Faced with rising commodity prices, the company is taking a hard look at alternative processing methods to improve mine efficiencies, according to community affairs director Lorna Shaw.

"We are currently evaluating a 160-million ton capacity valley fill heap leach located at the far north end of the tails impoundment in the Walter Creek drainage," Shaw said. "The lower cost would allow us to process currently planned ounces at a greatly reduced rate."

Fairbanks Gold is continuing to evaluate the heap leach project to determine its economic feasibility. "We won't actually begin the heap leach permitting process until the project is deemed economic," Shaw said.

Ground clearing could begin this year, and if Fairbanks Gold moves forward, the project could begin in 2007, she added.

Power grid extension planned

Fairbanks Gold also proposes to build a power line around the perimeter of the pit at Fort Knox to extend the existing power distribution grid to improve the mine's dewatering program.
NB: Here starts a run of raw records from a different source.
H 0.011 1.545 15.354
H 1.512 5.659 15.427
H -0.38 5.756 15.444
H 9.26 6.789 15.441
H 9.824 8.637 15.444
H 5.828 9.662 15.444
H 3.936 9.761 15.429
H 4.08 0.646 15.472
H 5.914 1.919 15.472
H 2.842 4.469 15.535
H 2.604 10.951 15.534

A slab (C30H30Mo100), relaxed in rev-vdW-DF2 with the first 50 atoms held:
160
Lattice="13.6343 0 0 -4.5448 12.8545 0 0 0 25" pbc="T T F"
Mo 0 0 6
Mo 2.727 0 6
Mo 5.454 0 6
Mo 8.181 0 6
Mo 10.907 0 6
Mo -0.909 2.571 6
Mo 1.818 2.571 6
Mo 4.545 2.571 6
Mo 7.272 2.571 6
Mo 9.998 2.571 6
Mo -1.818 5.142 6
Mo 0.909 5.142 6
Mo 3.636 5.142 6
Mo 6.363 5.142 6
Mo 9.089 5.142 6
Mo -2.727 7.713 6
Mo 0 7.713 6
Mo 2.727 7.713 6
Mo 5.454 7.713 6
Mo 8.181 7.713 6
Mo -3.636 10.284 6
Mo -0.909 10.284 6
Mo 1.818 10.284 6
Mo 4.545 10.284 6
Mo 7.272 10.284 6
Mo 0.909 1.286 8.226
Mo 3.636 1.286 8.226
Mo 6.363 1.286 8.226
Mo 9.089 1.286 8.226
Mo 11.816 1.286 8.226
Mo 0 3.856 8.226
Mo 2.727 3.856 8.226
Mo 5.454 3.856 8.226
Mo 8.181 3.856 8.226
Mo 10.907 3.856 8.226
Mo -0.909 6.427 8.226
Mo 1.818 6.427 8.226
Mo 4.545 6.427 8.226
Mo 7.272 6.427 8.226
Mo 9.999 6.427 8.226
Mo -1.818 8.998 8.226
Mo 0.909 8.998 8.226
Mo 3.636 8.998 8.226
Mo 6.363 8.998 8.226
Mo 9.089 8.998 8.226
Mo -2.727 11.569 8.226
Mo 0 11.569 8.226
Mo 2.727 11.569 8.226
Mo 5.454 11.569 8.226
Mo 8.181 11.569 8.226
Mo 8.19 -0.001 10.442
Mo 1.807 2.569 10.44
Mo 7.277 2.573 10.439
Mo 9.986 2.575 10.421
Mo -2.725 7.729 10.432
Mo 0.014 7.697 10.445
Mo 2.725 7.712 10.44
Mo 5.437 7.727 10.444
Mo 8.177 7.694 10.43
Mo -4.535 12.848 10.421
Mo -1.824 12.85 10.438
Mo 4.546 2.584 10.464
Mo 12.708 2.574 10.47
Mo 0.911 5.128 10.49
Mo 3.621 5.149 10.46
Mo 6.343 5.147 10.454
Mo 9.091 5.115 10.457
Mo -1.821 5.153 10.451
Mo -3.638 10.307 10.457
Mo -0.891 10.276 10.454
Mo 1.83 10.274 10.46
Mo 4.54 10.296 10.489
Mo 7.273 10.269 10.451
Mo 0.906 12.84 10.463
Mo 6.377 12.849 10.472
Mo 7.233 6.455 12.546
Mo -1.784 8.965 12.548
Mo 0.895 1.285 12.62
Mo 9.102 1.279 12.626
Mo 11.814 1.285 12.551
Mo 5.443 3.856 12.584
Mo 8.13 3.9 12.58
Mo 4.571 6.433 12.632
Mo 0.879 8.989 12.633
Mo -2.679 11.52 12.582
Mo 0.006 11.566 12.584
Mo 3.609 1.244 12.697
Mo 6.384 1.323 12.696
Mo 2.7 3.807 12.72
Mo 10.875 3.797 12.669
Mo -0.04 3.873 12.661
Mo -0.984 6.366 12.665
Mo 1.831 6.414 12.692
Mo 9.989 6.45 12.685
Mo 3.617 9.009 12.691
Mo 9.091 8.971 12.686
Mo 6.433 9.055 12.656
Mo 5.495 11.543 12.668
Mo 2.749 11.615 12.719
Mo 8.213 11.627 12.666
C 9.594 4.796 14.597
C 9.483 10.634 14.595
C 3.691 2.672 14.738
C 1.284 3.211 14.678
C 3.432 6.486 14.724
C 2.017 8.937 14.724
C 7.724 8.886 14.735
C 4.163 12.22 14.678
C 1.754 12.748 14.737
C 9.053 0.776 14.835
C 2.006 0.856 14.815
C 7.978 1.716 14.818
C 0.933 1.802 14.829
H 8.538 4.556 14.83
C -1.254 5.529 14.835
C 9.921 6.206 14.811
C -2.29 6.553 14.753
C 1.278 7.701 14.768
C 4.17 7.722 14.769
C 9.149 9.226 14.809
C 6.69 9.919 14.819
H -3.094 10.871 14.83
C 3.408 1.252 14.861
C 6.578 1.314 14.86
C 2.646 3.626 14.889
C 10.572 3.785 14.889
C 11.946 4.131 14.865
C 1.993 6.469 14.888
C 3.455 8.953 14.889
C 7.134 11.314 14.86
C 8.51 11.65 14.887
C 2.802 11.797 14.888
H 3.995 5.604 15.032
H 1.454 9.819 15.033
H 0.768 12.388 15.05
H 4.676 3.031 15.052
H 0.586 3.936 15.091
H 0.257 7.737 15.147
H 5.192 7.686 15.147
H 4.863 11.499 15.094
H 8.171 2.717 15.206
H -2.029 7.532 15.174
H 7.456 7.913 15.166
H -2.737 12.712 15.205
H 0.002 1.559 15.348
H 10.267 2.828 15.297
H -1.043 3.386 15.324
H 6.493 12.062 15.32
H 8.819 12.605 15.295
H 9.983 1.021 15.355
H 1.514 5.66 15.431
H 9.245 6.791 15.437
H 5.826 9.671 15.441
H 3.934 9.763 15.428
H 4.069 0.642 15.474
H 5.913 1.921 15.472
H 2.848 4.471 15.534
H -0.386 5.778 15.45
H 9.813 8.643 15.45
H 2.604 10.953 15.534

A slab (C36H36Mo100), relaxed in rev-vdW-DF2 with the first 50 atoms held:
172
Lattice="13.6343 0 0 -4.5448 12.8545 0 0 0 25" pbc="T T F"
Mo 0 0 6
Mo 2.727 0 6
Mo 5.454 0 6
Mo 8.181 0 6
Mo 10.907 0 6
Mo -0.909 2.571 6
Mo 1.818 2.571 6
Mo 4.545 2.571 6
Mo 7.272 2.571 6
Mo 9.998 2.571 6
Mo -1.818 5.142 6
Mo 0.909 5.142 6
Mo 3.636 5.142 6
Mo 6.363 5.142 6
Mo 9.089 5.142 6
Mo -2.727 7.713 6
Mo 0 7.713 6
Mo 2.727 7.713 6
Mo 5.454 7.713 6
Mo 8.181 7.713 6
Mo -3.636 10.284 6
Mo -0.909 10.284 6
Mo 1.818 10.284 6
Mo 4.545 10.284 6
Mo 7.272 10.284 6
Mo 0.909 1.286 8.226
Mo 3.636 1.286 8.226
Mo 6.363 1.286 8.226
Mo 9.089 1.286 8.226
Mo 11.816 1.286 8.226
Mo 0 3.856 8.226
Mo 2.727 3.856 8.226
Mo 5.454 3.856 8.226
Mo 8.181 3.856 8.226
Mo 10.907 3.856 8.226
Mo -0.909 6.427 8.226
Mo 1.818 6.427 8.226
Mo 4.545 6.427 8.226
Mo 7.272 6.427 8.226
Mo 9.999 6.427 8.226
Mo -1.818 8.998 8.226
Mo 0.909 8.998 8.226
Mo 3.636 8.998 8.226
Mo 6.363 8.998 8.226
Mo 9.089 8.998 8.226
Mo -2.727 11.569 8.226
Mo 0 11.569 8.226
Mo 2.727 11.569 8.226
Mo 5.454 11.569 8.226
Mo 8.181 11.569 8.226
Mo 1.822 2.567 10.437
Mo 9.983 2.565 10.44
Mo 0.912 5.133 10.449
Mo -2.722 7.721 10.418
Mo 2.727 7.715 10.436
Mo -3.629 10.279 10.45
Mo -0.889 10.285 10.43
Mo 1.83 10.281 10.444
Mo 7.282 10.268 10.429
Mo -4.528 12.848 10.423
Mo 2.731 0.009 10.452
Mo 5.453 0.016 10.465
Mo 10.932 0.009 10.459
Mo 4.548 2.585 10.457
Mo 7.27 2.556 10.463
Mo 12.717 2.575 10.472
Mo 6.34 5.146 10.469
Mo 9.094 5.11 10.458
Mo 3.625 5.153 10.46
Mo 11.793 5.17 10.475
Mo -0.001 7.699 10.454
Mo 5.44 7.712 10.452
Mo 8.185 7.677 10.45
Mo 4.556 10.276 10.46
Mo 3.647 12.837 10.478
Mo -0.063 3.871 12.549
Mo -2.695 11.568 12.509
Mo 11.805 1.302 12.558
Mo 5.452 3.851 12.59
Mo 8.174 3.872 12.585
Mo -0.947 6.386 12.605
Mo 7.263 6.42 12.588
Mo -1.754 9.013 12.61
Mo 0.932 8.995 12.613
Mo 6.408 9.006 12.65
Mo 9.066 9.019 12.635
Mo 0.064 11.529 12.635
Mo 2.792 11.611 12.615
Mo 9.108 1.23 12.688
Mo 0.913 1.3 12.682
Mo 3.633 1.294 12.743
Mo 6.364 1.326 12.662
Mo 2.697 3.829 12.665
Mo 1.796 6.42 12.688
Mo 4.547 6.418 12.654
Mo 10.013 6.553 12.705
Mo 3.649 9.006 12.695
Mo 5.561 11.549 12.681
Mo 8.272 11.608 12.675
Mo 10.882 3.76 12.765
C -1.572 10.63 14.357
H -2.512 11.296 14.444
C 7.612 0.394 14.473
C 1.037 2.999 14.497
H 2.94 12.082 14.546
H -0.257 12.362 14.537
C 9.286 4.207 14.595
C 8.892 5.639 14.595
H 5.486 0.774 14.725
C 3.497 2.835 14.715
H 0.164 3.635 14.727
C 11.303 6.213 14.682
C 1.249 7.863 14.7
H -2.652 8.727 14.672
C 2.098 9.036 14.712
C 7.699 9.172 14.718
C 8.767 10.158 14.701
H 9.779 0.315 14.772
C 2.313 3.654 14.78
C 3.245 6.42 14.755
C 4.087 7.592 14.766
C 6.338 9.635 14.839
C 0.848 1.614 14.898
H 8.509 3.496 14.925
C 11.645 4.815 14.935
C 1.812 6.559 14.882
C 9.912 6.63 14.874
C 3.507 8.902 14.899
C 6.008 11.053 14.891
C -0.382 11.312 14.891
C 8.445 11.555 14.889
C 7.097 11.997 14.87
C 2.023 0.851 15.05
C 6.475 1.113 15.035
C 3.35 1.404 14.966
C 10.629 3.847 15.008
H 7.877 5.86 14.978
H -1.581 6.928 15.032
H 0.223 7.991 15.035
C -1.791 9.329 14.999

Relaxed structures from a DFT study of BN adsorbed on Al-terminated Al3Ta(110)

They can include metastable forms and reference structures, such as a clean host or a free molecule. Learned potentials proposed many of the starting structures, and made any amorphous part.

A slab (Al66BNTa18), relaxed in rev-vdW-DF2 with the first 48 atoms held:
86
Lattice="10.8783 0 0 -2.7196 12.8247 0 0 0 22.5" pbc="T T F"
Al 1.36 2.138 6
Al 4.079 2.138 6
Al 6.799 2.138 6
Al 9.518 2.138 6
Al -1.36 6.412 6
Al 1.36 6.412 6
Al 4.079 6.412 6
Al 6.799 6.412 6
Al -1.36 10.687 6
Al 1.36 10.687 6
Al 4.079 10.687 6
Al 6.799 10.687 6
Al 0 0 7.36
Ta 2.72 0 7.36
Al 5.439 0 7.36
Ta 8.159 0 7.36
Ta 0 4.275 7.36
Al 2.72 4.275 7.36
Ta 5.439 4.275 7.36
Al 8.159 4.275 7.36
Al 0 8.55 7.36
Ta 2.72 8.55 7.36
Al 5.439 8.55 7.36
Ta 8.159 8.55 7.36
Al 1.36 2.138 8.72
Al 4.079 2.138 8.72
Al 6.799 2.138 8.72
Al 9.518 2.138 8.72
Al -1.36 6.412 8.72
Al 1.36 6.412 8.72
Al 4.079 6.412 8.72
Al 6.799 6.412 8.72
Al -1.36 10.687 8.72
Al 1.36 10.687 8.72
Al 4.079 10.687 8.72
Al 6.799 10.687 8.72
Ta 0 0 10.079
Al 2.72 0 10.079
Ta 5.439 0 10.079
Al 8.159 0 10.079
Al 0 4.275 10.079
Ta 2.72 4.275 10.079
Al 5.439 4.275 10.079
Ta 8.159 4.275 10.079
Ta 0 8.55 10.079
Al 2.72 8.55 10.079
Ta 5.439 8.55 10.079
Al 8.159 8.55 10.079
Al 1.356 2.143 11.408
Al 4.075 2.145 11.407
Al 6.803 2.149 11.406
Al 9.519 2.145 11.408
Al -1.361 6.415 11.412
Al 1.352 6.398 11.399
Al 4.086 6.399 11.4
Al 6.8 6.415 11.415
Al -1.352 10.691 11.414
Al 6.79 10.693 11.414
Al 1.372 10.678 11.476
Al 4.064 10.678 11.48
Ta 2.716 0.017 12.775
Ta 8.158 0.021 12.775
Ta -0.006 4.271 12.788
Ta 5.439 4.262 12.799
Ta 2.717 8.477 12.783
Ta 8.153 8.546 12.787
Al 5.436 0.06 12.89
Al 10.875 0.007 12.992
Al 2.714 4.259 13.006
Al 8.158 4.283 13.009
Al -0.004 8.588 13.024
Al 5.435 8.589 13.025
Al 1.353 2.137 14.046
Al 9.515 2.141 14.044
Al 1.339 6.386 14.026
Al 4.09 6.385 14.028
Al 9.511 6.416 14.049
Al 4.066 2.137 14.058
Al 6.807 2.142 14.056
Al 6.797 6.414 14.051
Al -1.397 10.702 14.057
Al 6.828 10.703 14.057
Al 1.25 10.924 14.232
Al 4.186 10.933 14.238
B 2.72 9.351 14.777
N 2.718 10.517 15.461

A slab (Al66BNTa18), relaxed in rev-vdW-DF2 with the first 48 atoms held:
86
Lattice="10.8783 0 0 -2.7196 12.8247 0 0 0 22.5" pbc="T T F"
Al 1.36 2.138 6
Al 4.079 2.138 6
Al 6.799 2.138 6
Al 9.518 2.138 6
Al -1.36 6.412 6
Al 1.36 6.412 6
Al 4.079 6.412 6
Al 6.799 6.412 6
Al -1.36 10.687 6
Al 1.36 10.687 6
Al 4.079 10.687 6
Al 6.799 10.687 6
Al 0 0 7.36
Ta 2.72 0 7.36
Al 5.439 0 7.36
Ta 8.159 0 7.36
Ta 0 4.275 7.36
Al 2.72 4.275 7.36
Ta 5.439 4.275 7.36
Al 8.159 4.275 7.36
Al 0 8.55 7.36
Ta 2.72 8.55 7.36
Al 5.439 8.55 7.36
Ta 8.159 8.55 7.36
Al 1.36 2.138 8.72
Al 4.079 2.138 8.72
Al 6.799 2.138 8.72
Al 9.518 2.138 8.72
Al -1.36 6.412 8.72
Al 1.36 6.412 8.72
Al 4.079 6.412 8.72
Al 6.799 6.412 8.72
Al -1.36 10.687 8.72
Al 1.36 10.687 8.72
Al 4.079 10.687 8.72
Al 6.799 10.687 8.72
Ta 0 0 10.079
Al 2.72 0 10.079
Ta 5.439 0 10.079
Al 8.159 0 10.079
Al 0 4.275 10.079
Ta 2.72 4.275 10.079
Al 5.439 4.275 10.079
Ta 8.159 4.275 10.079
Ta 0 8.55 10.079
Al 2.72 8.55 10.079
Ta 5.439 8.55 10.079
Al 8.159 8.55 10.079
Al 1.359 2.147 11.41
Al 4.082 2.147 11.41
Al 6.807 2.134 11.439
Al 9.511 2.134 11.44
Al 1.359 6.411 11.423
Al 4.081 6.416 11.423
Al 6.798 6.41 11.423
Al 9.518 6.405 11.421
Al -1.364 10.683 11.413
Al 1.363 10.684 11.413
Al 4.082 10.68 11.436
Al 6.796 10.679 11.434
Ta 5.44 12.808 12.686
Ta 2.72 0.018 12.761
Ta 0.003 4.26 12.798
Ta 5.437 4.264 12.802
Ta 8.157 8.548 12.814
Ta 2.722 8.557 12.812
Al -2.69 12.817 12.91
Al 2.69 12.814 12.907
Al 2.72 4.28 13.017
Al 0 8.545 13.023
Al 5.439 8.61 13.042
Al 8.159 4.204 13.052
Al 1.364 2.131 14.057
Al 4.072 2.132 14.056
Al 1.36 6.41 14.06
Al 4.09 6.412 14.065
Al 6.797 6.407 14.063
Al 9.511 6.403 14.058
Al -1.35 10.715 14.054
Al 1.349 10.717 14.055
Al 4.026 10.777 14.126
Al 6.85 10.779 14.124
Al 6.792 2.085 14.194
Al 9.527 2.085 14.191
B 8.155 0.48 14.931
N 5.436 11.877 14.876

A slab (Al66BNTa18), relaxed in rev-vdW-DF2 with the first 48 atoms held:
86
Lattice="10.8783 0 0 -2.7196 12.8247 0 0 0 22.5" pbc="T T F"
Al 1.36 2.138 6
Al 4.079 2.138 6
Al 6.799 2.138 6
Al 9.518 2.138 6
Al -1.36 6.412 6
Al 1.36 6.412 6
Al 4.079 6.412 6
Al 6.799 6.412 6
Al -1.36 10.687 6
Al 1.36 10.687 6
Al 4.079 10.687 6
Al 6.799 10.687 6
Al 0 0 7.36
Ta 2.72 0 7.36
Al 5.439 0 7.36
Ta 8.159 0 7.36
Ta 0 4.275 7.36
Al 2.72 4.275 7.36
Ta 5.439 4.275 7.36
Al 8.159 4.275 7.36
Al 0 8.55 7.36
Ta 2.72 8.55 7.36
Al 5.439 8.55 7.36
Ta 8.159 8.55 7.36
Al 1.36 2.138 8.72
Al 4.079 2.138 8.72
Al 6.799 2.138 8.72
Al 9.518 2.138 8.72
Al -1.36 6.412 8.72
Al 1.36 6.412 8.72
Al 4.079 6.412 8.72
Al 6.799 6.412 8.72
Al -1.36 10.687 8.72
Al 1.36 10.687 8.72
Al 4.079 10.687 8.72
Al 6.799 10.687 8.72
Ta 0 0 10.079
Al 2.72 0 10.079
Ta 5.439 0 10.079
Al 8.159 0 10.079
Al 0 4.275 10.079
Ta 2.72 4.275 10.079
Al 5.439 4.275 10.079
Ta 8.159 4.275 10.079
Ta 0 8.55 10.079
Al 2.72 8.55 10.079
Ta 5.439 8.55 10.079
Al 8.159 8.55 10.079
Al 1.361 2.128 11.41
Al 4.087 2.141 11.439
Al 6.791 2.14 11.439
Al 9.516 2.128 11.411
Al 1.365 6.417 11.413
Al 4.083 6.42 11.435
Al 6.796 6.42 11.436
Al 9.515 6.416 11.413
Al -1.359 10.688 11.423
Al 1.361 10.694 11.421
Al 4.08 10.69 11.422
Al 6.798 10.684 11.423
Ta 5.439 4.291 12.686
Ta 2.718 0.015 12.798
Ta 8.162 0.011 12.802
Ta 0.001 4.257 12.761
Ta 8.157 8.543 12.812
Ta 2.723 8.552 12.814
Al 2.691 4.283 12.91
Al 8.189 4.285 12.906
Al 5.44 8.489 13.042
Al 0.001 8.555 13.023
Al -2.719 12.819 13.017
Al 5.439 0.071 13.052
Al 1.357 2.144 14.057
Al 9.527 2.143 14.056
Al 4.029 6.321 14.125
Al 6.855 6.323 14.126
Al -1.347 6.383 14.055
Al 1.352 6.385 14.054
Al -1.359 10.69 14.06
Al 1.369 10.697 14.058
Al 4.083 10.693 14.063
Al 6.789 10.687 14.065
Al 4.072 2.192 14.189
Al 6.807 2.19 14.196
B 5.448 3.797 14.932
N 5.445 5.223 14.876

A slab (Al66BNTa18), relaxed in rev-vdW-DF2 with the first 48 atoms held:
86
Lattice="10.8783 0 0 -2.7196 12.8247 0 0 0 22.5" pbc="T T F"
Al 1.36 2.138 6
Al 4.079 2.138 6
Al 6.799 2.138 6
Al 9.518 2.138 6
Al -1.36 6.412 6
Al 1.36 6.412 6
Al 4.079 6.412 6
Al 6.799 6.412 6
Al -1.36 10.687 6
Al 1.36 10.687 6
Al 4.079 10.687 6
Al 6.799 10.687 6
Al 0 0 7.36
Ta 2.72 0 7.36
Al 5.439 0 7.36
Ta 8.159 0 7.36
Ta 0 4.275 7.36
Al 2.72 4.275 7.36
Ta 5.439 4.275 7.36
Al 8.159 4.275 7.36
Al 0 8.55 7.36
Ta 2.72 8.55 7.36
Al 5.439 8.55 7.36
Ta 8.159 8.55 7.36
Al 1.36 2.138 8.72
Al 4.079 2.138 8.72
Al 6.799 2.138 8.72
Al 9.518 2.138 8.72
Al -1.36 6.412 8.72
Al 1.36 6.412 8.72
Al 4.079 6.412 8.72
Al 6.799 6.412 8.72
Al -1.36 10.687 8.72
Al 1.36 10.687 8.72
Al 4.079 10.687 8.72
Al 6.799 10.687 8.72
Ta 0 0 10.079
Al 2.72 0 10.079
Ta 5.439 0 10.079
Al 8.159 0 10.079
Al 0 4.275 10.079
Ta 2.72 4.275 10.079
Al 5.439 4.275 10.079
Ta 8.159 4.275 10.079
Ta 0 8.55 10.079
Al 2.72 8.55 10.079
Ta 5.439 8.55 10.079
Al 8.159 8.55 10.079
Al 1.361 2.138 11.406
Al 4.063 2.137 11.412
Al 6.772 2.11 11.397
Al 9.524 2.126 11.419
Al 1.358 6.41 11.427
Al 4.085 6.41 11.418
Al -1.357 10.693 11.408
Al 1.375 10.7 11.406
Al 4.09 10.688 11.414
Al 6.798 10.683 11.413
Al -1.361 6.417 11.465
Al 6.799 6.414 11.466
Ta 2.724 -0.001 12.786
Ta 8.158 0.014 12.805
Al 8.045 4.172 12.767
Ta 5.384 4.263 12.755
Ta 2.765 8.563 12.79
Ta 8.172 8.569 12.764
Ta -0.05 4.265 12.873
Al 0.053 8.634 12.937
Al 5.438 0.002 13.001
Al 2.691 4.29 13.031
Al -2.713 12.81 13.003
Al 5.479 8.519 13.059
Al 1.37 2.108 14.045
Al 4.063 2.138 14.046
Al 9.503 2.118 14.093
Al 6.759 2.153 14.056
Al 4.105 6.383 14.062
Al 1.395 6.468 14.085
Al -1.352 10.684 14.053
Al 1.382 10.696 14.056
Al 4.108 10.696 14.052
Al 6.816 10.681 14.056
Al 6.894 6.273 14.2
Al -1.269 6.752 14.208
B 9.356 4.618 14.526
N 8.434 5.481 15.07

As mining progresses, workers are descending deeper into the pit, and keeping the ground dry is becoming increasingly important, Shaw said.

"The 2005 dewatering rate was about 467 gallons per minute, and we anticipate an increase to 750 gallons per minute in 2006," she said. As a part of the zero-discharge facility's design, the water is held in containment until it is recycled in the processing of ore. Fort Knox has 23 dewatering wells that are currently serviced by eight diesel-powered generators.

"This improvement will not only increase reliability, but we expect to reduce annual operating and maintenance spending by approximately $300,000," Shaw said.

Construction is planned to begin this spring, she added.

Kinross said Ryan Lode is no longer being included in Fort Knox's reserves or resources because the company has elected not to make further option payments on that property. Meanwhile, the nearby True North and Gil deposits have been reclassified to resources due to changes in cost assumptions at Fort Knox, the company said.

Kinross is the seventh largest gold producer in the world. With nine mines in Canada, the United States, Brazil, Chile and Asia, Kinross employs more than 4,000 people worldwide.